_About this exercise:_ Print the line containing "formation energy: 0.1 eV per atom" and every line after it exactly as written, through the end of the records.

_Supplied data:_
== Segment start ==

Computed values

## 2H-tin disulfide (P3̄m1), at 4.5 GPa
rev-vdW-DF2 results
lowest zone-center optical phonon frequency (negative if imaginary): 207.7 1/cm
lattice thermal conductivity at room temperature, averaged over x, y and z: 10.93 W/m·K
κ_ph(300 K) perpendicular to the c axis: 14.13 W/m·K
average κ_L at room temperature (isotopically pure): 11.30 W/m·K
experiment: SnS2 (P-3m1): thermal conductivity 3.45 W/(m K) (nanostructure, 16 nm, in the basal plane, 295 K, microfabricated thermoelectric measurement platform)

## NiCu2Al (F-43m), on the lattice of PtCu2Al
r2SCAN+rVV10 results
net spin moment: 0.0 μB per atom

## InAl₅P₄Sb₂ (P3m1)
rMS-RPBEl results
density of states N(E) averaged over approximately E_F ± 0.4 eV: 0.089 states/eV per atom

## BaSrLaCa₃ (I4/mmm)
DFT (r2SCAN) results
formation energy: 0.1 eV per atom

## GaBrI₂ (P1̄)
r2SCAN+D3(BJ) results
directional harmonic mean hole mass ⟨1/m_h*⟩⁻¹: 1.606 m_e

## Ge5SnS5Te (P3m1), -3.6% biaxial strain in the (0001) plane
rVV10 results
remark: without LO-TO splitting
highest phonon wavenumber at q = 0 (without LO–TO splitting): 308 1/cm

## Cs₃O₄F (I4/mmm), on the lattice of Rb3O4F
DFT (r2SCAN) results
density of states N(E) averaged over approximately E_F ± 0.2 eV: 1.116 states/eV per atom

## CaLa₂In (P4/mmm)
DFT-PBEsol results
formation energy: -0.2 eV per atom

## Sc4GaN5 (Immm)
SevenNet-0 (machine-learned potential) results
volume per atom: 11 Å^3/atom

## Lu₂Tl₂SSe₃ (P3m1)
DFT-PBEsol results
lowest zone-center optical phonon frequency (negative if imaginary): 32.43 1/cm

== Segment end ==

_Response:_
formation energy: 0.1 eV per atom

## GaBrI₂ (P1̄)
r2SCAN+D3(BJ) results
directional harmonic mean hole mass ⟨1/m_h*⟩⁻¹: 1.606 m_e

## Ge5SnS5Te (P3m1), -3.6% biaxial strain in the (0001) plane
rVV10 results
remark: without LO-TO splitting
highest phonon wavenumber at q = 0 (without LO–TO splitting): 308 1/cm

## Cs₃O₄F (I4/mmm), on the lattice of Rb3O4F
DFT (r2SCAN) results
density of states N(E) averaged over approximately E_F ± 0.2 eV: 1.116 states/eV per atom

## CaLa₂In (P4/mmm)
DFT-PBEsol results
formation energy: -0.2 eV per atom

## Sc4GaN5 (Immm)
SevenNet-0 (machine-learned potential) results
volume per atom: 11 Å^3/atom

## Lu₂Tl₂SSe₃ (P3m1)
DFT-PBEsol results
lowest zone-center optical phonon frequency (negative if imaginary): 32.43 1/cm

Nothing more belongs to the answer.